Sunday: I went to the circus this evening with two old friends. We’ve known each other since we all worked at the Saint Louis Public Schools in the 80s. This year’s show was Time Flies, which one friend remarked was appropriate, since it had been years since she’d been to Circus Flora. And it’s been years since we’d first met.


We had worked under the voluntary desegregation program in a division called the School Partnership Program. Its purpose was twofold: the first was finding community partners to come into classrooms to share their expertise, the second was partnering City schools with County schools (ie: Blacks with Whites).

The district had about 120 schools at that time and they were divided among three managers, each with two assistants. Each manager also had a cohort of volunteers they managed as well. My manager, V, had Tyson Research Center, Laumeier Sculpture Park, and the Jefferson National Expansion Memorial (aka: the Gateway Arch), among others. There were some pretty neat programs, usually very hands-on, and the Assistants racked up a lot of miles attending the different sessions to make sure things went well.

The managers were always looking to add new partnerships.


I had heard about a new one ring circus coming to town, and I’d never been to a circus.

(When I was a kid, I’d seen Toby Tyler on the Wonderful World of Disney and thought the circus must be great! Afterwards, my friend C and I would ride around on our bikes pretending to do trick riding on our ‘horses’ like Toby Tyler! I wanted to run away with the circus just like he did.)

So, I decided I wanted to go to the circus for my birthday. My brother L took me and it was enchanting, amazing, and wonderful all rolled into one. We entered the tent and it was packed. We managed to find a place to sit in the bleachers just in time, and the show began. It was magical – we were sitting under the stars and the Flying Wallendas were directly overhead! I knew about them because I had seen the TV movie about their terrible tragedy so many years before and was glad that they were still performing. It also was unique because there was no roof to the tent! So I was watching them perform under a background of stars!
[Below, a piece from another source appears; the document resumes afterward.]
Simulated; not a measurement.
{"formula": "Y4ZrPd15", "space_group": "P4/mmm", "property": "electric field gradients and quadrupole couplings", "method": {"name": "r²SCAN", "program": "our DFT code", "known_error": "In our tests on 74 crystals, 83 quadrupole couplings of various elements lay typically 10% from the measured ones, and within 25% four times in five, though small ones can be far off."}, "notes": ["The gradients are for atoms at rest. Vzz is the tensor's principal value of largest size. A coupling is the size of eQVzz/h, for the isotope's tabulated quadrupole moment Q (Stone, IAEA, INDC(NDS)-0833, 2021). A site's number counts its element's sites in the structure's order."], "caution": "Some of these results are doubtful; see the notes after them.", "structure": {"cell": {"a": 4.074, "c": 20.385}, "sites": [["Y", "2g", 0, 0, 0.1982], ["Y", "2g", 0, 0, 0.399], ["Zr", "1a", 0, 0, 0], ["Pd", "1c", 0.5, 0.5, 0], ["Pd", "2e", 0, 0.5, 0.5], ["Pd", "2h", 0.5, 0.5, 0.1961], ["Pd", "2h", 0.5, 0.5, 0.399], ["Pd", "4i", 0, 0.5, 0.0944], ["Pd", "4i", 0, 0.5, 0.2977]], "relaxed_in": "r²SCAN", "starting_structure": "a guess, made by putting other elements into another crystal's structure, and relaxing or resizing it with learned potentials"}, "values": {"sites": {"Y1": {"Vzz_1e21_V_per_m2": 0.38, "asymmetry": 0.0}, "Y2": {"Vzz_1e21_V_per_m2": 0.09, "asymmetry": 0.0}, "Zr": {"Vzz_1e21_V_per_m2": -0.69, "asymmetry": 0.0, "isotope": "91Zr", "quadrupole_coupling_size_MHz": 2.92, "highest_NQR_line_MHz": 0.877}, "Pd1": {"Vzz_1e21_V_per_m2": -9.06, "asymmetry": 0.0, "Vzz_axis": "along c", "isotope": "105Pd", "quadrupole_coupling_size_MHz": 145, "highest_NQR_line_MHz": 43.4}, "Pd2": {"Vzz_1e21_V_per_m2": -10.5, "asymmetry": 0.07, "Vzz_axis": "at right angles to c", "isotope": "105Pd", "quadrupole_coupling_size_MHz": 167, "highest_NQR_line_MHz": 50.1}, "Pd3": {"Vzz_1e21_V_per_m2": -10.3, "asymmetry": 0.0, "Vzz_axis": "along c", "isotope": "105Pd", "quadrupole_coupling_size_MHz": 164, "highest_NQR_line_MHz": 49.2}, "Pd4": {"Vzz_1e21_V_per_m2": -10.8, "asymmetry": 0.0, "Vzz_axis": "along c", "isotope": "105Pd", "quadrupole_coupling_size_MHz": 173, "highest_NQR_line_MHz": 51.9}, "Pd5": {"Vzz_1e21_V_per_m2": -10.1, "asymmetry": 0.15, "Vzz_axis": "at right angles to c", "isotope": "105Pd", "quadrupole_coupling_size_MHz": 161, "highest_NQR_line_MHz": 48.2}, "Pd6": {"Vzz_1e21_V_per_m2": -10.6, "asymmetry": 0.03, "Vzz_axis": "at right angles to c", "isotope": "105Pd", "quadrupole_coupling_size_MHz": 169, "highest_NQR_line_MHz": 50.7}}}, "ground_state": {"method": "r²SCAN", "program": "our DFT code", "energy_above_hull_meV_per_atom": 0, "magnetic_order": "none"}, "notes_on_the_results": {"notes": ["By Löwdin's projections, Pd2's d orbitals hold 9.39 electrons, and dxy + dx²−y² − (dxz + dyz)/2 − dz² is −0.02, with z along the axis of Vzz; Pd4's d orbitals hold 9.39 electrons, and dxy + dx²−y² − (dxz + dyz)/2 − dz² is −0.02, with z along the axis of Vzz; Pd6's d orbitals hold 9.39 electrons, and dxy + dx²−y² − (dxz + dyz)/2 − dz² is −0.02, with z along the axis of Vzz. These counts move charge from anions to cations, so they compare only between sites with like neighbours, and to about 0.03 electron. A positive imbalance makes Vzz more positive, but uneven p orbitals, which aren't counted, often outweigh it.", "The gradient at Pd1, Pd2, Pd3, Pd4, Pd5 and Pd6 is what is left of large parts that cancel. In our repeats of gradients over 0.3 × 10²¹ V/m² that passed our other checks, our DFT code's and VASP's sizes differed by over a quarter at 3 of 36 sites of Pd and 12 of 55 of Pt.", "At Y1, Y2 and Zr, a coarser mesh of k-points may change the gradient by up to a quarter, or by 0.04 × 10²¹ V/m² where it is small."]}, "run_times": {"this_property": ["Our DFT code, r²SCAN single point with electric field gradients, 2 runs (20 atoms): 36 s (576 k-points) and 43 s (288 k-points) on 16 vCPUs (Intel Xeon).", "Our DFT code, r²SCAN single point (20 atoms, 676 k-points): 92 s on 16 vCPUs (Intel Xeon).", "Together these used 46 vCPU-minutes."]}}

I found out later that they had lost the top of the tent in a storm the week before.

It was one of my best birthdays ever.


Later that week I read an article in the newspaper about Circus Flora. They said they were making St. Louis their home base and were anxious to work with the local schools.
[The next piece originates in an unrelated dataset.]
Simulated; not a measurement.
{"formula": "V3B2", "space_group": "P4/mbm", "property": "relaxed structure and formation energy", "method": {"name": "r²SCAN", "program": "dft", "known_error": "On alloys and other crystals with few anions or none in our tests, it missed measured formation enthalpies by 0.05 eV per atom and volumes by 1.5% on average."}, "notes": ["A learned potential took the relaxation's first steps, and DFT finished it. No distortion of lower symmetry was looked for, except any that an order of spins or orbitals brings, so the crystal may be unstable against one.", "The hull is built from a list of measured and predicted phases of these elements, in the same method. Most of those were relaxed by a learned potential and then loosely by DFT, which in a few left the potential's cell as it was.", "In our tests the cohesive energies of 22 transition metals missed by 0.4 eV per atom on average, and a compound carries its elements' errors in proportion.", "The states at the Fermi level are averaged over about 0.1 eV.", "A label such as V1 counts that element's sites, in the structure's order.", "The formation energy is relative to bcc V and α-rhombohedral B.", "Our list of phases has no other structure of this formula, so none was compared."], "structure": {"cell": {"a": 5.701, "c": 3.007}, "sites": [["V", "2a", 0, 0, 0], ["V", "4h", 0.1783, 0.6783, 0.5], ["B", "4g", 0.3892, 0.8892, 0]], "relaxed_in": "r²SCAN", "before_relaxation": {"source": "a measured one from the Crystallography Open Database", "space_group": "P4/mbm", "cell": {"a": 5.746, "c": 3.036}, "sites": [["V", "2a", 0, 0, 0], ["V", "4h", 0.17, 0.67, 0.5], ["B", "4g", 0.39, 0.89, 0]]}}, "values": {"formation_energy_eV_per_atom": -0.796, "energy_above_hull_meV_per_atom": 0, "cohesive_energy_eV_per_atom": 6.08, "band_gap_eV": 0.0, "states_at_fermi_level_per_eV_per_atom": 0.31, "unenhanced_sommerfeld_coefficient_mJ_per_K2_per_mol_of_atoms": 0.73, "density_g_per_cm3": 5.93, "volume_Å3_per_atom": 9.77, "magnetic_order": "none", "dimensions_of_bonding": 3, "is_polar": false, "nearest_neighbours_Å": {"B–B": 1.79, "V–B": 2.26}, "neighbours": {"V1": "4 B at 2.31 Å and 10 V (8 at 2.58 and 2 at 3.01 Å)", "V2": "6 B (4 at 2.26 and 2 at 2.27 Å) and 11 V at 2.58 to 3.01 Å", "B": "1 B at 1.79 Å and 8 V (4 at 2.26, 2 at 2.27 and 2 at 2.31 Å)"}, "lowest_mixture_of_other_formulas": [{"formula": "V5B3", "space_group": "I4/mcm", "share_of_atoms": 0.8, "formation_energy_eV_per_atom": -0.689, "structure_is_from": "the Materials Project"}, {"formula": "VB", "space_group": "Cmcm", "share_of_atoms": 0.2, "formation_energy_eV_per_atom": -0.917, "structure_is_from": "the Materials Project"}], "energy_above_that_mixture_meV_per_atom": -61}, "measured": ["Measured at an unlisted temperature: a = 5.746 Å and c = 3.036 Å (Journal of Alloys and Compounds 293, 93, 1999; COD 1510850). The relaxed volume is 2.5% smaller. In the measured cell, the relaxed fractional coordinates put every atom within 0.07 Å of its measured place.", "Measured: band gap 0 eV (metallic, no gap).", "Measured: density 5.83 g/cm³ (X-ray).", "Measured: density 5.75 g/cm³ (tetragonal, theoretical density).", "Measured: formation enthalpy -303.76 kJ/mol (298 K).", "Measured: formation enthalpy -72.6 kcal/mol (298 K).", "Measured: volume 10.02 Å³/atom (diffraction)."], "notes_on_the_results": {"notes": ["The relaxed crystal is itself among the listed phases, one from the Materials Project, and the Materials Project or the COD lists a sample in its space group.", "No lower state came from starting with parallel or opposed spins."]}, "run_times": {"relaxation_and_ground_state": ["r²SCAN single point, 10 runs: from 3 s (10 atoms, 288 k-points, light settings) to 81 s (20 atoms, 144 k-points, spin-polarised, light settings) on 4 vCPUs, summing to 5.9 min.", "r²SCAN relaxation (10 atoms, 400 k-points, 5 steps): 25 s on 4 vCPUs (AMD EPYC).", "r²SCAN single point with band energies (10 atoms, 448 k-points, bands at 213 k-points): 9 s on 16 vCPUs (Intel Xeon).", "Together these used 28 vCPU-minutes."]}}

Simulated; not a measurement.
{"formula": "CoC4O4·4H2O", "space_group": "C2/c", "property": "magnetic ordering temperature, exchange couplings and magnons", "method": {"name": "r²SCAN+U+rVV10 (U = 2.3 eV on Co) fit to collinear orders' energies, with a classical Monte Carlo", "program": "The DFT code and UppASD 6.0.2", "known_error": "On oxides and fluorides with a U it was mostly too low, and came within a quarter of the measured ordering temperature for 7 of 9 in our first test but only 1 of 11 in a second, where it gave 0.1 to 2 times the measured one, and it was far too high for a ferromagnetic iodide."}, "notes": ["These values belong to the calculated collinear order, which may well not be the real one, and another order would have others.", "The couplings are from the energies of collinear orders, with the relaxed crystal held. 16 runs were made, in cells of up to 84 atoms. The k-meshes have 12 to 24 points.", "The model leaves out anisotropy, which can hold a collinear order against a small gain.", "The Curie–Weiss temperature is much rougher than an ordering temperature, and can have the wrong sign where couplings compete.", "A coupling's neighbours are the number of such pairs that an atom of its first site has, on average.", "With the same couplings, quantum spins S would have mean-field and Curie–Weiss temperatures (S + 1)/S times as large as these classical ones.", "With a U the couplings and magnons may still be too strong. Classical spins order too low, which can hide that in the temperature.", "The remaining notes are on the crystal's structure and ground state.", "In our tests on oxides, the gap in r²SCAN with a U missed measured ones by 0.5 eV on average, and was about as often too wide as too narrow.", "r²SCAN+U+rVV10 can choose the wrong magnetic order, or give one to a crystal that really has none."], "caution": "Some of these results are doubtful; see the notes after them.", "structure": {"cell": {"a": 8.705, "b": 13.461, "c": 6.577, "beta": 99.26}, "sites": [["Co", "4c", 0.25, 0.25, 0], ["H", "8f", 0.1012, 0.2498, 0.6089], ["H", "8f", 0.1374, 0.125, 0.2468], ["H", "8f", 0.1497, 0.0653, 0.0495], ["H", "8f", 0.2027, 0.1517, 0.6238], ["C", "8f", 0.0252, 0.425, 0.9968], ["C", "8f", 0.1168, 0.483, 0.5028], ["O", "8f", 0.0501, 0.3336, 0.9931], ["O", "8f", 0.1205, 0.1312, 0.0979], ["O", "8f", 0.1858, 0.2139, 0.6938], ["O", "8f", 0.2568, 0.4607, 0.5048]], "relaxed_in": "r²SCAN+U+rVV10 (U = 2.3 eV on Co)", "starting_structure": "a measured one from the Crystallography Open Database"}, "values": {"neel_temperature_K": null, "mean_field_temperature_K": null, "curie_weiss_temperature_K": -1.1, "model_keeps_the_order": false, "magnon_bandwidth_meV": null, "mean_spins_with_what_they_induce_μB": {"Co": 3.0}, "chief_couplings": [{"pair": "Co–Co", "distance_Å": 5.02, "neighbours": 2, "spins": "opposed", "J_meV": -0.02}, {"pair": "Co–Co", "distance_Å": 5.86, "neighbours": 2, "spins": "opposed", "J_meV": -0.07}, {"pair": "Co–Co", "distance_Å": 6.58, "neighbours": 2, "spins": "parallel", "J_meV": -0.01}, {"pair": "Co–Co", "distance_Å": 7.49, "neighbours": 4, "spins": "opposed", "J_meV": 0.0}, {"pair": "Co–Co", "distance_Å": 8.02, "neighbours": 2, "spins": "parallel", "J_meV": -0.04}]}, "ground_state": {"method": "r²SCAN+U+rVV10", "program": "dft", "energy_above_hull_meV_per_atom": 148, "magnetic_order": "antiferromagnetic", "kind_of_order_is_decided_in_this_method": false}, "notes_on_the_results": {"notes": ["They are fitted to E = −Σ J e·e over pairs of unit vectors, so a positive J favours parallel spins. There are 7 couplings, out to 8.7 Å, which take in those of longer bonds. Of the couplings, 2 are too small to tell from none, and taken as none. The fit misses the energies by 0.00 meV per spin, where those energies span 0.25 meV per spin. One of the orders lies 0.06 meV per spin below the calculated order.", "All of one atom's couplings add up to: Co +0.10 meV. In such a sum each counts as positive where it favours this order. In the model, parallel spins lie 0.19 meV per spin above this order, with the structure held.", "Cooled in UppASD, the model ends in another collinear order, 0.06 meV per spin below this order. That gain is 52.0% of the cooled state's energy. In that state the Co–Co pairs at 7.49 Å that are opposed in this order have a mean cosine of +1.00, and the Co–Co pairs at 8.02 Å that are parallel in this order have a mean cosine of −1.00.", "In a classical Monte Carlo (UppASD) the cooled state orders at 0.49 K, against 0.82 K in mean field. Since that state isn't the collinear order that was calculated, neither of its temperatures is given as a value.", "The remaining notes are on the crystal's structure and ground state.", "The magnetic order is undecided, since the lowest states are too close to rank with confidence.", "The gap depends on the order: in r²SCAN+U+rVV10 and on the same k-points, another state, with a net moment of 3.0 μB per formula unit, has a gap that is 0.09 eV narrower."]}, "run_times": {"this_property": ["r²SCAN+U+rVV10 single point, 16 runs (spin-polarised): from 9 s (42 atoms, 24 k-points) to 35 s (84 atoms, 18 k-points) on 16 vCPUs (AMD EPYC), summing to 6.1 min.", "UppASD, classical Heisenberg Monte Carlo temperature scan with the model's ground state (2 spins and 12 couplings per cell, supercells of some thousands of spins): 20 s on 16 vCPUs (Intel Xeon).", "Together these used 1.7 vCPU-hours."]}}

Awesome! I worked for the SLPS and in a program that was tailor made for someone wanting to get involved with schoolchildren!

I showed the article to my manager and she gave me the go ahead to contact Circus Flora. They were excited to be called because they were new to town and didn’t know who to contact. We set up a meeting at our office and worked out the details of the program. Sacha P and his wife Jennifer J represented Circus Flora, with V and me representing SLPS. V wanted the program for Gallaudet School for the Deaf because it was physical, and so many of our other programs were difficult to do there because of the language barrier.
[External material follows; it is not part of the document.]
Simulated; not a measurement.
{"material": "amorphous Al₇₄Y₁₆B₁₀ oxynitride with 49% N", "family": "silicate glasses and oxynitrides", "design": {"base": "Al", "second": "Y", "second_percent": 16, "third": "B", "third_percent": 10, "fourth": null, "fourth_percent": 0, "nitrogen": 49}, "nominal_atomic_percent": {"Al": 33.56, "B": 4.54, "N": 26.78, "O": 27.87, "Y": 7.26}, "method": "The learned potential PET-MAD-S 1.6 cooled 6 melts of about 97 atoms (starting temperature 3600 to 4200 K) at 99 to 110 K/ps, with its pressure corrected to DFT's, to 45% of their starting temperature, and then to 300 K in a few ps. r²SCAN+rVV10 then relaxed each glass's atoms and volume at 0 K. Springs kept the hot anions from pairing. So fast a quench leaves more disorder than a real glass has, and the composition may really crystallise or unmix. VASP then calculated the cells in r²SCAN+rVV10 at one k-point, without spin. A cell counts as relaxed if no force is over 0.15 eV/Å. A learned potential proposes how the ions follow a strain or a field, and directions in which it slides are pinned. That can leave one cell's modulus a fifth too high. The moduli are Voigt's averages, an upper bound. Neighbours are counted within 1.32 times the cation's usual distance to its three nearest anions, and their means are over the cations. The mean bond length averages each kind of bond's median. The formation energy is from the elements' crystals and molecules, whose runs had their own cutoff and k-meshes, with no correction. The electrons' responses are plain r²SCAN's. The spectrum is of independent electrons on a finer mesh, with the empty bands raised by HSE06's shift. Tauc's line is fitted where α is 30,000 to 200,000 per cm, and no gap is given where it ends well below the cells' lowest transitions. The index is at 633 nm, from ε∞ in a finite field, with that spectrum's dispersion.", "check_against_measurements": {"summary": "Against measurements on dense films and bulk glasses of oxides and oxynitrides, this method's mean error, and its root-mean-square error in a change, were: density 1% low and 5% (45 cases); Young's modulus 18% low and 21% (29 cases); index 1% high and 3% (34 cases); dielectric constant κ 3% low and 37% (76 cases); Tauc gap 13% low and 23% (31 cases, and 1 with no value). Over amorphous materials of all sorts, they were 1% high and 2% for 50 bond lengths, and 1% high and 13% for 53 coordination numbers. No formation energy or thermal conductivity was compared.", "properties": {"density": {"bar": "met", "least_change_taken_as_resolved": "12%"}, "Young's modulus": {"bar": "missed, with an error in a change of 21% (23% among films), against a bar of 11% and 64% for predicting no change", "least_change_taken_as_resolved": "26%"}, "refractive index": {"bar": "missed, with an error in a change of 4.1% among films, against a bar of 3.5% and 19% for predicting no change", "least_change_taken_as_resolved": "7%"}, "dielectric constant κ": {"bar": "missed, with an error in a change of 37% (45% among films), against a bar of 15% and 90% for predicting no change", "least_change_taken_as_resolved": "57%"}, "Tauc gap": {"bar": "missed, with an error in a change of 23%, against a bar of 9% and 39% for predicting no change", "least_change_taken_as_resolved": "26%"}, "mean bond length": {"bar": "missed, with an error in a change of 2.7% among films, against a bar of 2% and 22% for predicting no change", "least_change_taken_as_resolved": "4%"}, "mean coordination number": {"bar": "missed, with an error in a change of 13% (15% among films), against a bar of 10% and 69% for predicting no change", "least_change_taken_as_resolved": "17%"}}}, "caution": "Some of these results are doubtful; see the notes after them.", "density_g_per_cm3": {"mean": 3.414, "standard_error": 0.05, "cells": 6}, "youngs_modulus_gpa": {"mean": 154.259, "standard_error": 10.142, "cells": 6}, "refractive_index": {"mean": 1.947, "standard_error": 0.011, "cells": 4}, "static_dielectric_constant": {"mean": 10.846, "standard_error": 0.521, "cells": 4}, "tauc_gap_ev": {"mean": 4.285, "standard_error": 0.141, "cells": 4}, "mean_coordination": {"mean": 4.322, "standard_error": 0.05, "cells": 6}, "mean_bond_length_angstrom": {"mean": 1.933, "standard_error": 0.005, "cells": 6}, "formation_energy_ev_per_atom": {"mean": -2.288, "standard_error": 0.012, "cells": 6}, "reuss_lower_bound_on_youngs_modulus_gpa": 139.839, "neighbours": {"Al": {"N": {"number": 2.224, "median_distance_angstrom": 1.869}, "O": {"number": 1.898, "median_distance_angstrom": 1.802}}, "B": {"N": {"number": 2.308, "median_distance_angstrom": 1.439}, "O": {"number": 0.5, "median_distance_angstrom": 1.438}}, "N": {"Al": {"number": 2.795, "median_distance_angstrom": 1.869}, "B": {"number": 0.385, "median_distance_angstrom": 1.439}, "Y": {"number": 0.75, "median_distance_angstrom": 2.404}}, "O": {"Al": {"number": 2.296, "median_distance_angstrom": 1.802}, "B": {"number": 0.08, "median_distance_angstrom": 1.438}, "Y": {"number": 0.883, "median_distance_angstrom": 2.335}}, "Y": {"N": {"number": 2.786, "median_distance_angstrom": 2.404}, "O": {"number": 3.405, "median_distance_angstrom": 2.335}}}, "spectrum": {"note": "Near and below the gap it includes the defect states that so fast a quench leaves.", "photon_energy_ev": [3.3, 3.8, 4.3, 4.8, 5.3, 5.8, 6.3, 6.8, 7.3], "epsilon_2": [0.0, 0.025, 0.046, 0.208, 0.491, 0.971, 1.607, 2.295, 2.779]}, "notes_on_the_results": {"known_limit": "Over the 6 cells of amorphous Al₇₄Y₁₆B₁₀ oxynitride with 49% N, 5 of the 26 B atoms have only two neighbours. The learned potential's fast quench often leaves such atoms, so boron's coordination here, and the properties that depend on it, needn't be a real glass's.", "remarks": ["HSE06's highest filled and lowest empty levels at Γ, which may be a defect's, lie 4.07, 3.85, 3.48, 3.75 eV apart in the cells. It puts the six levels on each side of the gap 0.91 eV further apart, on average, than r²SCAN does.", "Tauc's line is fitted to the cells' mean r²SCAN spectrum of independent electrons, raised by that much, where α is 30,000 to 200,000 cm⁻¹. α first reaches 10,000 cm⁻¹ at 4.45 eV and 100,000 cm⁻¹ at 5.60 eV.", "The cells' own indices are 1.943, 1.940, 1.979, 1.927, and those cells' mean density is 3.467 g/cm³."]}, "run_times": ["melt and quench on the learned potential PET-MAD-S 1.6 (with VASP's single points, to correct its pressure), 6 runs (97 atoms): 5,941 to 8,446 s each on 4 vCPUs (AMD EPYC).", "r²SCAN+rVV10 relaxation in VASP, 6 runs (97 atoms): 271 to 492 s each on 16 vCPUs (AMD EPYC).", "r²SCAN response to a field in VASP, 4 runs (97 atoms): 723 to 1,318 s each on 16 vCPUs (AMD EPYC, Intel Xeon).", "r²SCAN+rVV10 force constants in VASP, 4 runs (97 atoms): 376 to 668 s each on 16 vCPUs (AMD EPYC, Intel Xeon).", "r²SCAN+rVV10 elastic constants in VASP, 6 runs (97 atoms): 492 to 948 s each on 16 vCPUs (AMD EPYC, Intel Xeon).", "HSE06 levels in VASP, 4 runs (97 atoms): 125 to 189 s each on 16 vCPUs (AMD EPYC, Intel Xeon).", "r²SCAN optical spectrum in VASP, 4 runs (97 atoms): 382 to 626 s each on 16 vCPUs (AMD EPYC)."]}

The circus performer who taught the acrobatic program was Jessica H. She even learned basic sign language to better work with the students. And they loved the program!


Not long after we started the program at Gallaudet, J invited me to the first performance of her after-school program at the Monsanto YMCA in north St. Louis. Those kids were much more advanced and did some great tumbling. It was also the day that Donald H, the best tumbler, broke his arm!


J kept working with students and soon the circus created a children’s acrobatic troupe: The St. Louis Arches. By this time I had become a volunteer usher and I also got to know most of the kids, because they were performing in the show. At first the Arches were primarily Black students from north St. Louis, but over the years, students joined from all over the area.



So, it was wonderful to attend their 30th anniversary reunion at the beginning of June. The little kids who had done such amazing feats were now parents, and even grandparents!

Yes, Time Flies.  And so do the Arches.



The St. Louis Arches  will dazzle audiences who gather to see, hear and experience the spectacle, and mystique of circus arts at the 50th Anniversary of the Smithsonian Folklife Festival in Washington D.C. June 29 to July 4 and July 6 to July 9.